[R-sig-ME] Does corSymm() require balanced data?

Mon Mar 15 18:37:18 CET 2021

Dear Joe,

At the risk of revealing something that could be misused (because I agree with Thierry that you are pushing things by trying to fit this model with these data), you can get the model to converge by switching to a different optimizer (i.e., BFGS):

fit <- lme(opp ~ time * ccog, random = ~ 1 | id, correlation = corSymm(form = ~ 1 | id), data = dat, control = list(opt = "optim"))

Whether this converges to the global maximum I have not attempted to check.

Maybe this is still useful to know because it might allow you to make a more informed decision about the use of a simpler model. For example:

fit2 <- lme(opp ~ time*ccog, random = ~ 1 | id, correlation = corAR1(form = ~ time), data = dat, control=list(opt="optim"))
anova(fit, fit2)

shows that the corSymm() model does not fit significantly better than the AR1 model.

Best,
Wolfgang

>-----Original Message-----
>From: R-sig-mixed-models [mailto:r-sig-mixed-models-bounces using r-project.org] On
>Behalf Of Ben Bolker
>Sent: Monday, 15 March, 2021 18:05
>To: r-sig-mixed-models using r-project.org
>Subject: Re: [R-sig-ME] Does corSymm() require balanced data?
>
>On 3/15/21 10:56 AM, Tip But wrote:
>> Dear Thierry,
>>
>> Thank you so much for your insightful comments. May I follow-up on them
>> below in-line:
>>
>>
>> ***"You have too few subjects with 4 observations. Either drop those fourth
>> observations."
>>
>>>>>> Does the above mean that for an unstructured residual correlation
>> matrix, the unique number of measurements (e.g., 3 times, 4 times etc.)
>> must have relatively equal sizes (e.g., 9 subjects with 3 times, 7 subjects
>> with 4 times)?
>
>  Balance is probably less important than the total number with 4
>observations.  If you had 100 subjects with 3 times and 20 subjects with
>4 times you'd probably be fine.
>
>>
>> ***"Or use a different correlation structure.
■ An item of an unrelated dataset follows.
We ran DFT (PBEsol) on SrNi2As2 in #129 (keeping the SrPt2As2 lattice) and found that its DOS within ~0.2 eV of E_F is 0.737 states/eV per atom. When Al2O2Se in #139 is calculated with DFT-LDA, the DOS within ~0.2 eV of E_F is 0.135 states/eV per atom. When HfZrN2 in P-6m2 is calculated with DFT-LDA, the DOS within ~0.2 eV of E_F is 0.269 states/eV per atom. When Hf3InN4 in #221 is calculated with DFT (PBEsol), the DOS within ~0.2 eV of E_F is 0.316 states/eV per atom. We ran DFT (PBEsol) on CoFe in #187 (remark: doubtful: a missing or small moment may come from starting with too little spin, or none) and found that its DOS within ~0.2 eV of E_F is 1.737 states/eV per atom and its mean magnitude of the group velocity on the Fermi surface is 2.552 10⁵ m/s. We ran revPBE on CaHf2Pb2 in #129 and found that its DOS within ~0.2 eV of E_F is 1.059 states/eV per atom. When HfWC2 in R-3m (-1.2% biaxial strain in the (11-20) plane) is calculated with DFT (r2SCAN), the DOS within ~0.2 eV of E_F is 0.260 states/eV per atom, the mean magnitude of the group velocity on the Fermi surface is 6.494 10⁵ m/s, the E_strained − E_unstrained is 7.058 meV/atom and the mean in-plane normal stress in the tension-positive convention is -8.540 GPa. When fcc metallic silver is calculated with DFT (PBEsol), the DOS within ~0.2 eV of E_F is 0.263 states/eV per atom, the mean magnitude of the group velocity on the Fermi surface is 14.19 10⁵ m/s, the G_VRH is 35.09 GPa, the VRH Young's modulus is 95.93 GPa, the C11 is 145.0 GPa and the C12 is 107.8 GPa. Measurements on it find a shear modulus of 27 GPa, a Young's modulus of 82.7 GPa (fcc), a C11 of 124 GPa (single crystal, 300 K) and a C12 of 92 GPa (cubic, 298 K). We ran DFT (PBE) on RhAuPb4 in #97 (uniaxial [110] strain of +1.6%) and found that its DOS within ~0.2 eV of E_F is 0.517 states/eV per atom, its E_strained − E_unstrained is 1.090 meV/atom and its longitudinal stress in uniaxial tension (+) or compression (−) is 0.837 GPa. When D03 Cu3Al is calculated with WC, the DOS within ~0.2 eV of E_F is 0.270 states/eV per atom and the mean magnitude of the group velocity on the Fermi surface is 11.68 10⁵ m/s. We ran rev-vdW-DF2 on WCrTe4 in #187 ((0001) biaxial strain, ε_∥ = +2.4%, ε_⊥ = 0) and found that its DOS within ~0.2 eV of E_F is 0.390 states/eV per atom, its spin polarization near the Fermi level is 79.30 %, its largest local magnetic moment (spin contribution) is 2.395 μ_B, its E_strained − E_unstrained is 11.15 meV/atom and its mean in-plane normal stress in the tension-positive convention is 2.796 GPa. When carborundum (SiC) in #194 (uniaxial [11-20] strain of -1%) is calculated with DFT (PBEsol), the DOS within ~0.2 eV of E_F is 0.118 states/eV per atom. We ran DFT (PBEsol) on rhombohedral elemental antimony (uniaxial strain ∥ [0001]: +1.5%, transverse dimensions constant) (remark: doubtful: the k-mesh, or the interpolation on it, may be too coarse) and found that its DOS within ~0.2 eV of E_F is 0.087 states/eV per atom. We ran DFT (PBEsol) on ZnSnAsSb in #160 (uniaxial strain ∥ [1-100]: +2%, transverse dimensions constant) (remark: doubtful) and found that its DOS within ~0.2 eV of E_F is 0.053 states/eV per atom. We ran DFT-LDA on Ti2Mo2CN in #119 and found that its DOS within ~0.2 eV of E_F is 0.795 states/eV per atom. When hcp cobalt metal is calculated with DFT-LDA (remark: doubtful), the DOS within ~0.2 eV of E_F is 0.960 states/eV per atom, the mean magnitude of the group velocity on the Fermi surface is 3.384 10⁵ m/s and the spin polarization near the Fermi level is -34.36 %. We ran PBE+U on ZnGa2PbO6 in #187 (remark: doubtful) and found that its DOS within ~0.2 eV of E_F is 0.135 states/eV per atom. When Sr2TiNbO6 in #123 (-3% equibiaxial strain in (001)) is calculated with rev-vdW-DF2, the DOS within ~0.2 eV of E_F is 0.191 states/eV per atom. We ran DFT (r2SCAN) on TaZr2N3 in #139 (uniaxial [100] strain of +1.5%) and found that its DOS within ~0.2 eV of E_F is 0.355 states/eV per atom and its longitudinal stress in uniaxial tension (+) or compression (−) is 4.077 GPa. We ran DFT (PBE) on TiPdNi2Ge4 in #6 and found that its DOS within ~0.2 eV of E_F is 0.677 states/eV per atom. We ran WC on NiAgCuAl in #216 and found that its DOS within ~0.2 eV of E_F is 0.439 states/eV per atom and its mean magnitude of the group velocity on the Fermi surface is 7.865 10⁵ m/s. We ran PW91 on Ta in Im-3m and found that its DOS within ~0.2 eV of E_F is 1.363 states/eV per atom and its mean magnitude of the group velocity on the Fermi surface is 5.852 10⁵ m/s. When nickel (Ni) in #225 is calculated with LAK, the DOS within ~0.2 eV of E_F is 1.128 states/eV per atom, the mean magnitude of the group velocity on the Fermi surface is 3.716 10⁵ m/s, the spin polarization near the Fermi level is -77.67 % and the largest local magnetic moment (spin contribution) is 0.831 μ_B. Experiment gives it an ordered moment of 0.6 μB (for Ni, reduced to saturation at 0 K). We ran r2SCAN+D3(BJ) on PbCu2 in #139 and found that its DOS within ~0.2 eV of E_F is 0.390 states/eV per atom and its mean magnitude of the group velocity on the Fermi surface is 9.708 10⁵ m/s.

E.g. an AR1:
>>
>> fit_alt <- lme(opp ~ time * ccog, random = ~1 | id,
>>    correlation = corAR1(form = ~ time), data = dat)
>> "
>>
>>>>>> In your above R code, is it necessary to use `corAR1(form = ~ time)`?
>> It seems `corAR1(form = ~1 | id)` gives the same result?
>
>   I believe that form = ~1|id uses the order of the observations in the
>data set as the time index, and the grouping variable from the random
>effect as the grouping variable, so these should indeed be equivalent (I
>think the documentation should state this, but I haven't checked)
>
>   If you **really** want an answer you can tell R to return it anyway:
>use control=lmeControl(returnObject=TRUE), but I wouldn't trust it.
>
>   It's hard to find another mixed-model package in R that can handle
>this case (unstructured correlation, homogeneous variance).
>
>> On Mon, Mar 15, 2021 at 2:37 AM Thierry Onkelinx <thierry.onkelinx using inbo.be>
>> wrote:
>>
>>> Dear Joe,
>>>
>>> You have too few subjects with 4 observations. Either drop those fourth
>>> observations. Or use a different correlation structure. E.g. an AR1
>>>
>>> fit <- lme(
>>>    opp ~ time * ccog, random = ~1 | id,
>>>    correlation = corSymm(), data = dat, subset = time < 3
>>> )
>>>
>>> fit_alt <- lme(
>>>    opp ~ time * ccog, random = ~1 | id,
>>>    correlation = corAR1(form = ~ time), data = dat
>>> )
>>> Best regards,
>>>
>>>
>>> ir. Thierry Onkelinx
>>> Statisticus / Statistician
>>>
>>> Vlaamse Overheid / Government of Flanders
>>> INSTITUUT VOOR NATUUR- EN BOSONDERZOEK / RESEARCH INSTITUTE FOR NATURE AND
>>> FOREST
>>> Team Biometrie & Kwaliteitszorg / Team Biometrics & Quality Assurance
>>> thierry.onkelinx using inbo.be
>>> Havenlaan 88 bus 73, 1000 Brussel
>>> www.inbo.be
>>>
>>> Op ma 15 mrt. 2021 om 03:27 schreef Tip But <fswfswt using gmail.com>:
>>>
>>>> Dear Members,
>>>>
>>>> In my longitudinal data below, the first couple of subjects were measured
>>>> 4
>>>> times but the rest of the subjects were measured 3 times (see data below).
>>>>
>>>> We intend to use an unstructured residual correlation matrix in
>>>> `nlme::lme()`. But our model fails to converge.
>>>>
>>>> Question: Given our data is unbalanced with respect to our grouping
>>>> variable (i.e., `id`), can we use ` corSymm()`? And if we do, what would
>>>> be
>>>> the dimensions of the resultant unstructured residual correlation matrix
>>>> for our data; a 3x3 or a 4x4 matrix?
>>>>
>>>> Thank you for your expertise,
>>>> Joe
>>>>
>>>> # Data and R Code
>>>> dat <- read.csv("https://raw.githubusercontent.com/hkil/m/master/un.csv")
>>>>
>>>> library(nlme)
>>>>
>>>> fit <- lme(opp~time*ccog, random = ~1|id, correlation=corSymm(form = ~ 1 |
>>>> id),
>>>>             data=dat)
>>>>
>>>> Error:
>>>>    nlminb problem, convergence error code = 1
>>>>    message = false convergence (8)